| Work task |
The response should be the complete listing below, unchanged.

| Dataset section |
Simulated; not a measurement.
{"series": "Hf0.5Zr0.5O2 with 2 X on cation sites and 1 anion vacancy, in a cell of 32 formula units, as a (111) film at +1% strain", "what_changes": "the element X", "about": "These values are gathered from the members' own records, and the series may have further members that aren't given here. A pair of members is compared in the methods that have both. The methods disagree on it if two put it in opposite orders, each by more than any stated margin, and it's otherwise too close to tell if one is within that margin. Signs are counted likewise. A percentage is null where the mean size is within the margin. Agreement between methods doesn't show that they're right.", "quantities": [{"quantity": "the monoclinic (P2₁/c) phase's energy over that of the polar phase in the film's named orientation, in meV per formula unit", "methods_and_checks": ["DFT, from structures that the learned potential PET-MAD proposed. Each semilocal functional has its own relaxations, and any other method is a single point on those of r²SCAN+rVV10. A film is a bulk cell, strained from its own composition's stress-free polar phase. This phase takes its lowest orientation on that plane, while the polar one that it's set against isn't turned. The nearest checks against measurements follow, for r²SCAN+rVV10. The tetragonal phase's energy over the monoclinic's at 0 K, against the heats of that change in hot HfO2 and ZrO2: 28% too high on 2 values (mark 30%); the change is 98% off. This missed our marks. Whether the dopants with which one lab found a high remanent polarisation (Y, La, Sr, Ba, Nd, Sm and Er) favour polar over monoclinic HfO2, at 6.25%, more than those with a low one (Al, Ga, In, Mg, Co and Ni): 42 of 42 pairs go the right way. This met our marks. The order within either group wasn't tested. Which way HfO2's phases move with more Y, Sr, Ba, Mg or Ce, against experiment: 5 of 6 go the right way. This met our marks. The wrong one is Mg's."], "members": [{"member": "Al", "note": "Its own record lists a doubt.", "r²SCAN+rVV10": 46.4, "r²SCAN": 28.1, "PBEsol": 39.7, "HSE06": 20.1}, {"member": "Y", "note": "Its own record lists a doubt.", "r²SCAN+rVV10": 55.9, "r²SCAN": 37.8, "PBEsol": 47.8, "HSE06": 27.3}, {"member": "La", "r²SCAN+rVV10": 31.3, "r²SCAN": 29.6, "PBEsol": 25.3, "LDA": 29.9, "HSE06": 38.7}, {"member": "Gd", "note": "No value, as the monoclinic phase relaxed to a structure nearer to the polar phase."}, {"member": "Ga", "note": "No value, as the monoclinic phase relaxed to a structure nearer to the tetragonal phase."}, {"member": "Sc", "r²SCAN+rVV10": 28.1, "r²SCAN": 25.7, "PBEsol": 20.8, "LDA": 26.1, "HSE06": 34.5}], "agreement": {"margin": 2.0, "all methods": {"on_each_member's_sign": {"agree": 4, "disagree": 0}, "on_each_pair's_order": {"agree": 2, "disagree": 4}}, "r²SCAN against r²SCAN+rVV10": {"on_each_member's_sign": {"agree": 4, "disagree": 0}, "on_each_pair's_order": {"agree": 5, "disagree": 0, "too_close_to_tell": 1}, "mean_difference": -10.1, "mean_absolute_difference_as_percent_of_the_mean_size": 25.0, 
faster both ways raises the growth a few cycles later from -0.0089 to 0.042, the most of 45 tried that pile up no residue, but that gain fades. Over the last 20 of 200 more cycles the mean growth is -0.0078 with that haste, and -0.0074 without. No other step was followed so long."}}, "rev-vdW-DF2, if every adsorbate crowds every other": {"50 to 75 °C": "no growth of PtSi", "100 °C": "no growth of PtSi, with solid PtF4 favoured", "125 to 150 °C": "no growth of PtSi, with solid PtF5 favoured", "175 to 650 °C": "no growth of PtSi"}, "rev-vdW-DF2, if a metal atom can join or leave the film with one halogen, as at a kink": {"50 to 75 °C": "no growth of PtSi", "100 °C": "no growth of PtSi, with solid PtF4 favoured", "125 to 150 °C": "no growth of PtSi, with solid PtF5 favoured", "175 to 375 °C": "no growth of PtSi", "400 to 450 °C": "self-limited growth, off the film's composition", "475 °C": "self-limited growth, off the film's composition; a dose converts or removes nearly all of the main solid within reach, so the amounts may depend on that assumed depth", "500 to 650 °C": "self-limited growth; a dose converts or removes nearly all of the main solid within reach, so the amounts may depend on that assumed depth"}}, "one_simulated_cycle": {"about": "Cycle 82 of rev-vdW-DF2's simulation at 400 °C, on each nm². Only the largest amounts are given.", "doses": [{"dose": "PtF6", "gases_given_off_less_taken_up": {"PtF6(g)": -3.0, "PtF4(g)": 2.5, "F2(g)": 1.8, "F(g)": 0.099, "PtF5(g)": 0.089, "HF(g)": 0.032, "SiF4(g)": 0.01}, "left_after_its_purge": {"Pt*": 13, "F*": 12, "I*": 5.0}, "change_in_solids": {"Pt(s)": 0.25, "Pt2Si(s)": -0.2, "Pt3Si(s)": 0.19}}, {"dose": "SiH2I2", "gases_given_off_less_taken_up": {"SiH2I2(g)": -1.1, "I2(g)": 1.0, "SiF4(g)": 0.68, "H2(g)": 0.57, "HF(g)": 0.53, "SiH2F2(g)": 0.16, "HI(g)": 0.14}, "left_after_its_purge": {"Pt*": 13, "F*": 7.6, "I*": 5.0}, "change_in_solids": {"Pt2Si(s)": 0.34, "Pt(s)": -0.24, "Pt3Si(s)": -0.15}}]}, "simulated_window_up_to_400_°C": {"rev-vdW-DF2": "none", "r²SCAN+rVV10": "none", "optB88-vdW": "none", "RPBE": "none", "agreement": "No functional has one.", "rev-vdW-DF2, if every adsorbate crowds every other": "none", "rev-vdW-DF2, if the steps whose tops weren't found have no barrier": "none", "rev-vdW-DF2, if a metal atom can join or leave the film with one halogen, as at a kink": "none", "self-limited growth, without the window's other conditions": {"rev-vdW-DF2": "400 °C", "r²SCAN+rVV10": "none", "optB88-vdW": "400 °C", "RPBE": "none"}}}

| Exercise response |
Simulated; not a measurement.
{"series": "Hf0.5Zr0.5O2 with 2 X on cation sites and 1 anion vacancy, in a cell of 32 formula units, as a (111) film at +1% strain", "what_changes": "the element X", "about": "These values are gathered from the members' own records, and the series may have further members that aren't given here. A pair of members is compared in the methods that have both. The methods disagree on it if two put it in opposite orders, each by more than any stated margin, and it's otherwise too close to tell if one is within that margin. Signs are counted likewise. A percentage is null where the mean size is within the margin. Agreement between methods doesn't show that they're right.", "quantities": [{"quantity": "the monoclinic (P2₁/c) phase's energy over that of the polar phase in the film's named orientation, in meV per formula unit", "methods_and_checks": ["DFT, from structures that the learned potential PET-MAD proposed. Each semilocal functional has its own relaxations, and any other method is a single point on those of r²SCAN+rVV10. A film is a bulk cell, strained from its own composition's stress-free polar phase. This phase takes its lowest orientation on that plane, while the polar one that it's set against isn't turned. The nearest checks against measurements follow, for r²SCAN+rVV10. The tetragonal phase's energy over the monoclinic's at 0 K, against the heats of that change in hot HfO2 and ZrO2: 28% too high on 2 values (mark 30%); the change is 98% off. This missed our marks. Whether the dopants with which one lab found a high remanent polarisation (Y, La, Sr, Ba, Nd, Sm and Er) favour polar over monoclinic HfO2, at 6.25%, more than those with a low one (Al, Ga, In, Mg, Co and Ni): 42 of 42 pairs go the right way. This met our marks. The order within either group wasn't tested. Which way HfO2's phases move with more Y, Sr, Ba, Mg or Ce, against experiment: 5 of 6 go the right way. This met our marks. The wrong one is Mg's."], "members": [{"member": "Al", "note": "Its own record lists a doubt.", "r²SCAN+rVV10": 46.4, "r²SCAN": 28.1, "PBEsol": 39.7, "HSE06": 20.1}, {"member": "Y", "note": "Its own record lists a doubt.", "r²SCAN+rVV10": 55.9, "r²SCAN": 37.8, "PBEsol": 47.8, "HSE06": 27.3}, {"member": "La", "r²SCAN+rVV10": 31.3, "r²SCAN": 29.6, "PBEsol": 25.3, "LDA": 29.9, "HSE06": 38.7}, {"member": "Gd", "note": "No value, as the monoclinic phase relaxed to a structure nearer to the polar phase."}, {"member": "Ga", "note": "No value, as the monoclinic phase relaxed to a structure nearer to the tetragonal phase."}, {"member": "Sc", "r²SCAN+rVV10": 28.1, "r²SCAN": 25.7, "PBEsol": 20.8, "LDA": 26.1, "HSE06": 34.5}], "agreement": {"margin": 2.0, "all methods": {"on_each_member's_sign": {"agree": 4, "disagree": 0}, "on_each_pair's_order": {"agree": 2, "disagree": 4}}, "r²SCAN against r²SCAN+rVV10": {"on_each_member's_sign": {"agree": 4, "disagree": 0}, "on_each_pair's_order": {"agree": 5, "disagree": 0, "too_close_to_tell": 1}, "mean_difference": -10.1, "mean_absolute_difference_as_percent_of_the_mean_size": 25.0, 
faster both ways raises the growth a few cycles later from -0.0089 to 0.042, the most of 45 tried that pile up no residue, but that gain fades. Over the last 20 of 200 more cycles the mean growth is -0.0078 with that haste, and -0.0074 without. No other step was followed so long."}}, "rev-vdW-DF2, if every adsorbate crowds every other": {"50 to 75 °C": "no growth of PtSi", "100 °C": "no growth of PtSi, with solid PtF4 favoured", "125 to 150 °C": "no growth of PtSi, with solid PtF5 favoured", "175 to 650 °C": "no growth of PtSi"}, "rev-vdW-DF2, if a metal atom can join or leave the film with one halogen, as at a kink": {"50 to 75 °C": "no growth of PtSi", "100 °C": "no growth of PtSi, with solid PtF4 favoured", "125 to 150 °C": "no growth of PtSi, with solid PtF5 favoured", "175 to 375 °C": "no growth of PtSi", "400 to 450 °C": "self-limited growth, off the film's composition", "475 °C": "self-limited growth, off the film's composition; a dose converts or removes nearly all of the main solid within reach, so the amounts may depend on that assumed depth", "500 to 650 °C": "self-limited growth; a dose converts or removes nearly all of the main solid within reach, so the amounts may depend on that assumed depth"}}, "one_simulated_cycle": {"about": "Cycle 82 of rev-vdW-DF2's simulation at 400 °C, on each nm². Only the largest amounts are given.", "doses": [{"dose": "PtF6", "gases_given_off_less_taken_up": {"PtF6(g)": -3.0, "PtF4(g)": 2.5, "F2(g)": 1.8, "F(g)": 0.099, "PtF5(g)": 0.089, "HF(g)": 0.032, "SiF4(g)": 0.01}, "left_after_its_purge": {"Pt*": 13, "F*": 12, "I*": 5.0}, "change_in_solids": {"Pt(s)": 0.25, "Pt2Si(s)": -0.2, "Pt3Si(s)": 0.19}}, {"dose": "SiH2I2", "gases_given_off_less_taken_up": {"SiH2I2(g)": -1.1, "I2(g)": 1.0, "SiF4(g)": 0.68, "H2(g)": 0.57, "HF(g)": 0.53, "SiH2F2(g)": 0.16, "HI(g)": 0.14}, "left_after_its_purge": {"Pt*": 13, "F*": 7.6, "I*": 5.0}, "change_in_solids": {"Pt2Si(s)": 0.34, "Pt(s)": -0.24, "Pt3Si(s)": -0.15}}]}, "simulated_window_up_to_400_°C": {"rev-vdW-DF2": "none", "r²SCAN+rVV10": "none", "optB88-vdW": "none", "RPBE": "none", "agreement": "No functional has one.", "rev-vdW-DF2, if every adsorbate crowds every other": "none", "rev-vdW-DF2, if the steps whose tops weren't found have no barrier": "none", "rev-vdW-DF2, if a metal atom can join or leave the film with one halogen, as at a kink": "none", "self-limited growth, without the window's other conditions": {"rev-vdW-DF2": "400 °C", "r²SCAN+rVV10": "none", "optB88-vdW": "400 °C", "RPBE": "none"}}}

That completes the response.